Text provided:

- - - - - - -

- 4 years ago
- Wedding: July 2012
I will just start off with staying this is just an EXTREMELY LONG rant from an overexhausted, 22 week pregnant woman who also had to clean up dog puke this morning before work.
My MIL…some of you may know my disdain for her. Some of you may not. She is a nice person, and I get along well with her, but I get annoyed with her often.
Besides being a hoarder and very overbearing, 2 things you need to know about my MIL (feel free to skip the examples but it will make it easier to understand)
1) She’s needy. MIL and FIL are still married, but, at best, they are just good roommates. FIL is an asshole that works all the time to avoid spending time with family. This has been since DH was young. FIL was verbally abusive towards his mom (and to DH and his sister). So to fill the missing husband void, MIL used DH. Just some examples:
–After college, DH found a job 90 miles away, which is where we live now. Because FIL didn’t want to help MIL and instead went to work, MIL, who had to go to work too in the afternoon, called DH and asked him to come all that way on a schoolnight (DH isa teacher) just give her horses water and hay. Unable to say no, he drove all that way for a half an hour of chores, and then drove back.
-She wanted us to drive 3 1/2 hours on a weekend just to help her lift a piece of petrified wood into her van and then drive another 3 1/2 hours to her place PLUS its still an hour and a half for us to get home just to help load this piece of wood from her childhood that she can’t seem to let go of.

- - - - - - -

Task brief: According to the rant about the mother-in-law, how far away was the job that DH found after college?

- - - - - - -

Calculated properties

| Formula | Space group | Case | Functional | Result | observed |
|---|---|---|---|---|---|
| Ga2BAs2Sb | Cm, #8 | - | PBE+D3 | volume 21.6 Å³ per atom | - |
| ordered Ba0.5Ca0.5CuO2 | Amm2, #38 | - | MACE-MPA-0 (machine-learned potential) | volume 15.2 Å³ per atom | - |
| SrScB4C4 | P4/m, #83 | - | GGA-PBEsol | enthalpy of formation -0.31 eV atom⁻¹ | - |
| YNbO4 | P2/c, #13 | +0.75% biaxial strain in the (010) plane | GGA-PBE | volume 12.6 Å³ per atom | unstrained YNbO4 (C2/c): volume = 12.36 Å³/atom (diffraction) |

crystal	space group	system	theory	remark	result	measured
RhCuAl4	I422, tetragonal	+2% [001] uniaxial strain	GGA-PBE	doubtful: the k-mesh, or the interpolation on it, may be too coarse	N(E) within ~0.2 eV of EF 0.385 states/eV per atom	-
paraelectric lithium metaniobate	R-3c, rhombohedral	-	rSCAN	-	calculated smallest direct gap 3.114 eV	LiNbO3 (R3c): smallest direct gap = 4.0 eV (single crystal, 298 K, direct transition)
hcp Ag	P63/mmc	+1.5% biaxial strain in the (11-20) plane	r2SCAN+D3(BJ)	-	N(E) within ~0.2 eV of EF 0.275 states/eV per atom; Fermi velocity averaged over the Fermi surface 13.98 10⁵ m/s	-
NaTi2O3	P-3m1, trigonal	-	LDA	-	N(E) within ~0.2 eV of EF 0.342 states/eV per atom	-
Ga2Al4N3Sb3	P3m1, trigonal	at 2 GPa	LDA	-	N(E) within ~0.4 eV of EF 0.286 states/eV per atom	-
SnSiO4	C2, monoclinic	+1.6% uniaxial deformation along [010], cell otherwise fixed	LDA	-	conduction-band effective mass 0.75 m_e	-
CsCl-type caesium bromide	Pm-3m, cubic	at 4 GPa	PBEsol+D3	-	conduction-band effective mass 0.45 m_e	-
Al4PAs2Sb	P3m1	-	r²SCAN	-	single-crystal elastic constant C33 156.2 GPa; single-crystal elastic constant C44 33.36 GPa; Hill-averaged Poisson ratio 0.261; calculated Vickers hardness (empirical relation) 6.190 GPa; longitudinal sound speed in the polycrystalline material 5.950 km/s; polycrystalline shear wave velocity 3.383 km/s	-
Hf4Cr2CN	P-3m1	-	TPSS	doubtful: it includes the strain energy of another functional's geometry	ΔEf -0.47 eV/atom	-
WSn2	P6222	-	PET-MAD-S 1.6 (machine-learned potential)	-	average volume per atom 19.2 Å³ per atom	-
TaNbO5	P1	P1 order with 67% unlike pairs	HSE06@PBE	doubtful: the cells may differ in a second way, such as a distortion that only some of them made, so their differences needn't come from the stated change	calculated bandgap 4.00 eV	-
GeBiSbTe4	-	freestanding sheet	WC	doubtful	electron affinity (EA) 4.24 eV	-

- - - - - - -

Written solution: 90 miles away.